And when they ask about Jesus we take much the same tack: if Jesus loves us all, why do so many suffer? If the Lord provides, why are so many being driven from their homes and starving? What, they weren’t faithful enough? It doesn’t make sense to us.
So how does Christmas make sense to a family like ours? How do we locate ourselves and our beliefs (if, indeed, we have any) in the season?
Her answer actually isn’t as ridiculous as you might expect:
Humans have long made a habit of feasting in the late fall, to celebrate the end of the harvest and a time of plenty even after the cold and the dark have descended. The ancient Romans celebrated Saturnalia — a pagan winter solstice festival — and decorated their homes with evergreen wreaths, an early predecessor of the Christmas tree. For thousands of years, we’ve done things like this to celebrate human tenacity — our ability to live through fallow times and persevere through the seasons like the green of the fir tree.
The worship of evergreen trees as symbols of eternal life can be traced back to ancient Egyptian, Chinese and Hebrew cultures. The Vikings and Saxons were tree worshippers; their story about St.

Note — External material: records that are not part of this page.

cubic BN (space group F4̄3m, no. 216), N vacancy neighboring a substitutional C impurity at the N site, charge state +2 | r2SCAN | QTAIM charge of a single B atom 3.0 Å away from the defect centre 2.19 e | mean QTAIM charge q(N) of 4 atoms 3.3 Å from the centre of the defect -2.19 e | QTAIM charge of a single N atom 3.8 Å away from the defect centre -2.19 e
OsAl (space group Pm-3m), B trapped at a vacancy of Al, B next to 8 Os and 6 Al | r2SCAN | Bader charge on B -0.04 e | B Bader volume 7.9 Å3
one additional B atom incorporated in an amorphous Ta₂N matrix, in one cell, at the most stable site, with nearby atoms Ta 2.24, Ta 2.25, Ta 2.27, Ta 2.42, Ta 2.43, Ta 2.51, Ta 2.78 Å away | r2SCAN (remark: a learned potential made the glass) | B Bader charge -1.59 e | est. partial vol. of B 5.4 Å3 | displacement of the most displaced host atom (Ta) 0.20 angstrom
cubic InAs (space group F4̄3m, no. 216), boron on an indium site at a coherent twin boundary (CTB) on (111), ortho-twin, in the 0 charge state | r2SCAN | Q_Bader(B), site nearest the fault plane 0.24 e | shortest interatomic distance from B at the site adjacent to the fault plane (closest site) 2.188 angstrom | Bader charge on B in the bulk-like region far from the fault 0.24 e | distance between B and its closest neighboring atom, far from the fault 2.184 angstrom | ΔV_rel at a site remote from the fault plane -38.2 Å3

vdW-DF-cx run on Ge3Si [P-6m2], neutral H interstitial, 32-atom cell finished: calculated energy gap between occupied and unoccupied states = 0.000 eV
HSE06 run on SnSiO₄ [#65], N-for-O substitution (N_{O}) (3-fold site), site fraction 1/16 finished: calculated energy gap between occupied and unoccupied states = 2.609 eV, M_tot per cell = 1 μ_B, maximum local spin moment = 0.594 μ_B
r2SCAN run on half-Heusler ScNiSb [#216], neutral antisite Sc on the Ni sublattice (Sc_{Ni}), 24-atom supercell finished: calculated energy gap between occupied and unoccupied states = 0.000 eV
HSE06 run on TaP [I41md] finished: calculated energy gap between occupied and unoccupied states = 0.100 eV
PBEsol run on Ga₃As₂Sb [#156], Ge-for-Sb substitution (Ge_{Sb}), site fraction 1/4 finished: calculated energy gap between occupied and unoccupied states = 0.000 eV
PBE run on In₄PAs₃ [#160] finished: calculated energy gap between occupied and unoccupied states = 0.000 eV
LDA run on In₂PAs [#160], neutral antisite P on the In sublattice (P_{In}) (next to 3 As and 1 P), 28-atom supercell finished: calculated energy gap between occupied and unoccupied states = 0.000 eV
PBE run on HfZr2S6 [P-3m1] finished: calculated energy gap between occupied and unoccupied states = 0.000 eV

Boniface and Donar’s Oak led to later Western folklore about evergreens being triangles reflecting the Holy Trinity, sprouting up like arrows pointing to heaven and everlasting life.
In medieval times, the “Tree of Life” mystery play about Adam and Eve was performed on Dec. 24: its set was a tree decorated with apples. Once people started putting up trees in their own homes, they used red balls to decorate the boughs instead of apples. Despite our fall from grace, despite our eviction from the Garden of Eden, we persevere, and the apples are a reminder. Again, it comes down to our desire to celebrate humanity and our hope for eternal life, despite all the struggles we endure.

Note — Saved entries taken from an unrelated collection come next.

DFT results

At the HISS+SOC level, LaPdCuZn in R3m shows a DOS near EF (about ±0.2 eV) of 0.465 states/eV per atom and an average vF of 6.119 10⁵ m/s.

At the PBEsol level, A15 trivanadium silicide (+0.75% [110]/[001] shear strain) shows a DOS near EF (about ±0.2 eV) of 1.519 states/eV per atom, a total energy per atom referenced to zero strain of 0.129 meV per atom and a tangential stress of 0.490 GPa.

At the PBEsol level, Co2AuSn in P4/mmm (under biaxial strain of -1% in the (100) plane) shows a DOS near EF (about ±0.2 eV) of 0.799 states/eV per atom, an average vF of 2.090 10⁵ m/s, a spin polarization ratio near the Fermi energy of -62.35 %, a maximum site-projected spin moment of 0.658 μB, a total energy per atom referenced to zero strain of 2.695 meV per atom and an average of the two in-plane principal stresses (tension taken as positive) of -3.171 GPa.

According to r²SCAN, V3BC3 in Imm2 has a DOS near EF (about ±0.2 eV) of 0.659 states/eV per atom.

According to HSE06, FeCo3Au3 in Cm (ε_[100] = -3%, uniaxial) has a DOS near EF (about ±0.2 eV) of 0.315 states/eV per atom, a spin polarization ratio near the Fermi energy of -24.32 % and a maximum site-projected spin moment of 3.335 μB.

According to LDA, B2 TaRu (at 4.5 GPa) has a DOS near EF (about ±0.2 eV) of 1.458 states/eV per atom and an average vF of 3.683 10⁵ m/s.

At the AM05 level, Y2CoMnCSi2 in Cm (-3% uniaxial strain along [001]) shows a DOS near EF (about ±0.2 eV) of 0.401 states/eV per atom.

According to MN15-L, infinite-layer SrCuO2 in P4/mmm has a DOS near EF (about ±0.2 eV) of 0.165 states/eV per atom and an average vF of 7.280 10⁵ m/s.

According to WC+SOC, AlAuB4 in P6/mmm has a DOS near EF (about ±0.2 eV) of 0.150 states/eV per atom.

According to WC, InLaS2 in R-3m has a DOS near EF (about ±0.2 eV) of 0.447 states/eV per atom and an average vF of 5.112 10⁵ m/s.

According to PBEsol, ZrWCrC in P-6m2 has a DOS near EF (about ±0.2 eV) of 0.997 states/eV per atom.

According to AM05, In3BN2As2 in Cm has a DOS near EF (about ±0.2 eV) of 0.100 states/eV per atom.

Although Santa Claus as we know him is a relatively recent creation, Hunter continues, his origins can “be linked to this same impulse we seem to have, to celebrate humanity against all odds.”
The old traditions make sense to her because there’s “no enchanted sleigh [and] no supernatural immaculate conception.”
“The more we are distracted by the magical and the materialistic,” Hunter concludes, “the further we move away from the humanity of the season.”